--- Action item ---
Your response needs to be the data below, retyped exactly.

--- Collected material ---
%%
Relaxed structures: Mg2Zn3Te5

A uniaxial stress strained Mg2Zn3Te5 along [110]. Positive strain is tensile. Indices refer to the conventional cell of the ordered crystal (I-4m2). On the cubic axes of the simpler crystal in which Mg and Zn aren't told apart, [110] is of the type <100>. The atoms and the rest of the lattice relaxed, so that the only stress is the imposed one.

Mg2Zn3Te5 (I-4m2), relaxed in LDA (VASP):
%%
--- Solution for this problem ---
Relaxed structures: Mg2Zn3Te5

A uniaxial stress strained Mg2Zn3Te5 along [110]. Positive strain is tensile. Indices refer to the conventional cell of the ordered crystal (I-4m2). On the cubic axes of the simpler crystal in which Mg and Zn aren't told apart, [110] is of the type <100>. The atoms and the rest of the lattice relaxed, so that the only stress is the imposed one.

Mg2Zn3Te5 (I-4m2), relaxed in LDA (VASP):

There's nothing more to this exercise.